#### Work task:
Return every entry exactly. Leave nothing out.

(Data extracted from a collection)
Calculated properties

(1 0 0)-oriented FeRhCo$_{2}$ surface (space group I-4m2, No. 119), slab thickness = 3.6 Å / HSE06 / E$_{vac}$ − E$_{F}$ 4.3 eV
Formula	Space group	Case	Theory	Remark	Result
double perovskite La2O6PtZn	-	-	DFT-r2SCAN	doubtful	mean electron effective mass 1.20 electron masses
V2Sn2S5Se3	Pm	-	HLE17	-	density of states within about 0.4 eV of the Fermi level 0.502 states/eV per atom; spin polarisation near the Fermi level 59.91 %; largest spin moment on one atom 1.804 μB
Ba2Se3Sr2Te	I4/mmm	at 6 GPa	DFT-HSE06	-	change in volume -11.48 %
NiCu4Al2	R-3m	-	EAM (force field)	doubtful: it relaxed to a cell whose proportions differ from the given one's by over 8%	volume 13.1 Å³ per atom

DFT results

formula, space group, case, functional, remark, result, experiment
AlPdCaSi2, I-4m2, +3.6% biaxial strain parallel to (100), DFT-LDA, -, average DOS within approximately ±0.2 eV of the Fermi level 0.225 states/eV per atom, -
Al2Sr2Si2P5N, P1, -, TPSS, -, theoretical band gap 1.37 eV, -
NiRhIr2, I-4m2, -, DFT (PBEsol), without LO-TO splitting, highest phonon wavenumber at q = 0 (without LO–TO splitting) 236 cm-1, -
ZrTaN2, Pmc2_1, -, DFT (PBEsol), -, volume per atom 13.6 A^3/atom, -
PtCo2Fe, P4/mmm, -, r2SCAN+rVV10, -, volume per atom 12.3 A^3/atom, -
Mo2PtB2, Immm, -, r2SCAN meta-GGA, -, formation enthalpy -0.38 eV atom⁻¹, -
YLaLi2Te4, P2/m, -, r2SCAN+D3(BJ), doubtful: it includes the strain energy of another functional's geometry, formation enthalpy -1.57 eV atom⁻¹, -
BiY3O, Pm-3m, -, HSE06 hybrid DFT, -, theoretical band gap 0.00 eV, -
Ga2SSe2, Cc, -, PET-OMAD-S+D3(BJ) (machine-learned potential), -, polycrystalline shear modulus in the Voigt-Reuss-Hill approximation 26.51 GPa; Young's modulus (Voigt–Reuss–Hill average) 64.98 GPa; ν (Hill average) 0.226; longitudinal wave velocity of the polycrystalline aggregate 3.905 km s⁻¹; transverse elastic wave velocity in the polycrystal 2.325 km s⁻¹; Debye characteristic temperature from elastic data 272.2 K, -
Ba2PtSe, P4/mmm, -, DFT (PBEsol), doubtful: two programs disagree under PBEsol, electron effective mass m* 0.28 m_0, -
ZnTa2O6, P42/mnm, -, DFT (PBEsol), -, electron effective mass m* 0.91 m_0, -
MgZn5S4Se2, P3m1, -2% biaxial strain in the (0001) plane, r2SCAN meta-GGA, -, theoretical smallest valence-to-conduction band gap at the same k-point 2.196 eV, -
Ba2SbBr, R-3m, -, mBEEF, -, formation enthalpy -1.80 eV atom⁻¹, -
Ta3Hf2N4, P-3m1, with the lattice vectors of Hf2Zr3N4, r2SCAN meta-GGA, -, average DOS within approximately ±0.2 eV of the Fermi level 0.359 states/eV per atom, -
TlK2CsCl4, P2/m, -, r2SCAN meta-GGA, -, volume per atom 34.4 A^3/atom, -
CaPtGa, P63/mmc, -, SevenNet-l3i5 (machine-learned potential), -, polycrystalline shear modulus in the Voigt-Reuss-Hill approximation 15.09 GPa; Young's modulus (Voigt–Reuss–Hill average) 41.75 GPa; C11 124.6 GPa; C12 100.2 GPa; C13 54.51 GPa; C33 43.17 GPa, -
CsCaLaCl6, P312, -, HSE06 hybrid DFT, -, theoretical band gap 6.88 eV, -
Ga2Al2SrS7, P-1, -, r2SCAN meta-GGA, -, volume per atom 24.5 A^3/atom, -
ordered AlP0.5Sb0.5, R3m, -, r2SCAN meta-GGA, -, volume per atom 24.8 A^3/atom, -
A15 trivanadium silicide, Pm-3n, -0.8% strain applied along the [111] axis, HSE06 hybrid DFT, -, volume per atom 12.7 A^3/atom, unstrained V3Si (Pm-3n): volume = 13.30 Å³/atom (diffraction)
TiBaP2, R-3m, -, DFT-LDA, -, formation enthalpy -0.99 eV atom⁻¹, -
In2Al2N3P, Cm, -, HSE06 hybrid DFT, -, theoretical band gap 0.58 eV, -
Cd2MgZn3O6, P1, -, DFT (PBEsol), -, hole conductivity effective mass (directional harmonic mean) 0.343 m_0, -
Na3AuO, Pm-3m, +1% biaxial strain in the (001) plane, DFT (PBEsol), -, volume per atom 19.2 A^3/atom, -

Computed values

| Formula | Space group | Functional | Remark | Formation energy [eV per atom] |
|---|---|---|---|---|
| magnesium scandium lead oxide (MgSc2PbO6) | Imm2, no. 44 | r2SCAN | - | -2.71 |
| cadmium indium aluminum oxide (CdInAlO4) | R3m, no. 160 | PBEsol+D3 | doubtful: it includes the strain energy of another functional's geometry | -2.14 |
Crystal	Symmetry	System	Method	Remark	Computed lowest direct bandgap [eV]
Mo4SSeTe6	P3m1, #156	+0.8% biaxial strain in the (0001) plane	r²SCAN+rVV10	doubtful: the gap is so narrow that the bands may be crossed or inverted	0.310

#### Result of the exercise:
Calculated properties

(1 0 0)-oriented FeRhCo$_{2}$ surface (space group I-4m2, No. 119), slab thickness = 3.6 Å / HSE06 / E$_{vac}$ − E$_{F}$ 4.3 eV
Formula	Space group	Case	Theory	Remark	Result
double perovskite La2O6PtZn	-	-	DFT-r2SCAN	doubtful	mean electron effective mass 1.20 electron masses
V2Sn2S5Se3	Pm	-	HLE17	-	density of states within about 0.4 eV of the Fermi level 0.502 states/eV per atom; spin polarisation near the Fermi level 59.91 %; largest spin moment on one atom 1.804 μB
Ba2Se3Sr2Te	I4/mmm	at 6 GPa	DFT-HSE06	-	change in volume -11.48 %
NiCu4Al2	R-3m	-	EAM (force field)	doubtful: it relaxed to a cell whose proportions differ from the given one's by over 8%	volume 13.1 Å³ per atom

DFT results

formula, space group, case, functional, remark, result, experiment
AlPdCaSi2, I-4m2, +3.6% biaxial strain parallel to (100), DFT-LDA, -, average DOS within approximately ±0.2 eV of the Fermi level 0.225 states/eV per atom, -
Al2Sr2Si2P5N, P1, -, TPSS, -, theoretical band gap 1.37 eV, -
NiRhIr2, I-4m2, -, DFT (PBEsol), without LO-TO splitting, highest phonon wavenumber at q = 0 (without LO–TO splitting) 236 cm-1, -
ZrTaN2, Pmc2_1, -, DFT (PBEsol), -, volume per atom 13.6 A^3/atom, -
PtCo2Fe, P4/mmm, -, r2SCAN+rVV10, -, volume per atom 12.3 A^3/atom, -
Mo2PtB2, Immm, -, r2SCAN meta-GGA, -, formation enthalpy -0.38 eV atom⁻¹, -
YLaLi2Te4, P2/m, -, r2SCAN+D3(BJ), doubtful: it includes the strain energy of another functional's geometry, formation enthalpy -1.57 eV atom⁻¹, -
BiY3O, Pm-3m, -, HSE06 hybrid DFT, -, theoretical band gap 0.00 eV, -
Ga2SSe2, Cc, -, PET-OMAD-S+D3(BJ) (machine-learned potential), -, polycrystalline shear modulus in the Voigt-Reuss-Hill approximation 26.51 GPa; Young's modulus (Voigt–Reuss–Hill average) 64.98 GPa; ν (Hill average) 0.226; longitudinal wave velocity of the polycrystalline aggregate 3.905 km s⁻¹; transverse elastic wave velocity in the polycrystal 2.325 km s⁻¹; Debye characteristic temperature from elastic data 272.2 K, -
Ba2PtSe, P4/mmm, -, DFT (PBEsol), doubtful: two programs disagree under PBEsol, electron effective mass m* 0.28 m_0, -
ZnTa2O6, P42/mnm, -, DFT (PBEsol), -, electron effective mass m* 0.91 m_0, -
MgZn5S4Se2, P3m1, -2% biaxial strain in the (0001) plane, r2SCAN meta-GGA, -, theoretical smallest valence-to-conduction band gap at the same k-point 2.196 eV, -
Ba2SbBr, R-3m, -, mBEEF, -, formation enthalpy -1.80 eV atom⁻¹, -
Ta3Hf2N4, P-3m1, with the lattice vectors of Hf2Zr3N4, r2SCAN meta-GGA, -, average DOS within approximately ±0.2 eV of the Fermi level 0.359 states/eV per atom, -
TlK2CsCl4, P2/m, -, r2SCAN meta-GGA, -, volume per atom 34.4 A^3/atom, -
CaPtGa, P63/mmc, -, SevenNet-l3i5 (machine-learned potential), -, polycrystalline shear modulus in the Voigt-Reuss-Hill approximation 15.09 GPa; Young's modulus (Voigt–Reuss–Hill average) 41.75 GPa; C11 124.6 GPa; C12 100.2 GPa; C13 54.51 GPa; C33 43.17 GPa, -
CsCaLaCl6, P312, -, HSE06 hybrid DFT, -, theoretical band gap 6.88 eV, -
Ga2Al2SrS7, P-1, -, r2SCAN meta-GGA, -, volume per atom 24.5 A^3/atom, -
ordered AlP0.5Sb0.5, R3m, -, r2SCAN meta-GGA, -, volume per atom 24.8 A^3/atom, -
A15 trivanadium silicide, Pm-3n, -0.8% strain applied along the [111] axis, HSE06 hybrid DFT, -, volume per atom 12.7 A^3/atom, unstrained V3Si (Pm-3n): volume = 13.30 Å³/atom (diffraction)
TiBaP2, R-3m, -, DFT-LDA, -, formation enthalpy -0.99 eV atom⁻¹, -
In2Al2N3P, Cm, -, HSE06 hybrid DFT, -, theoretical band gap 0.58 eV, -
Cd2MgZn3O6, P1, -, DFT (PBEsol), -, hole conductivity effective mass (directional harmonic mean) 0.343 m_0, -
Na3AuO, Pm-3m, +1% biaxial strain in the (001) plane, DFT (PBEsol), -, volume per atom 19.2 A^3/atom, -

Computed values

| Formula | Space group | Functional | Remark | Formation energy [eV per atom] |
|---|---|---|---|---|
| magnesium scandium lead oxide (MgSc2PbO6) | Imm2, no. 44 | r2SCAN | - | -2.71 |
| cadmium indium aluminum oxide (CdInAlO4) | R3m, no. 160 | PBEsol+D3 | doubtful: it includes the strain energy of another functional's geometry | -2.14 |
Crystal	Symmetry	System	Method	Remark	Computed lowest direct bandgap [eV]
Mo4SSeTe6	P3m1, #156	+0.8% biaxial strain in the (0001) plane	r²SCAN+rVV10	doubtful: the gap is so narrow that the bands may be crossed or inverted	0.310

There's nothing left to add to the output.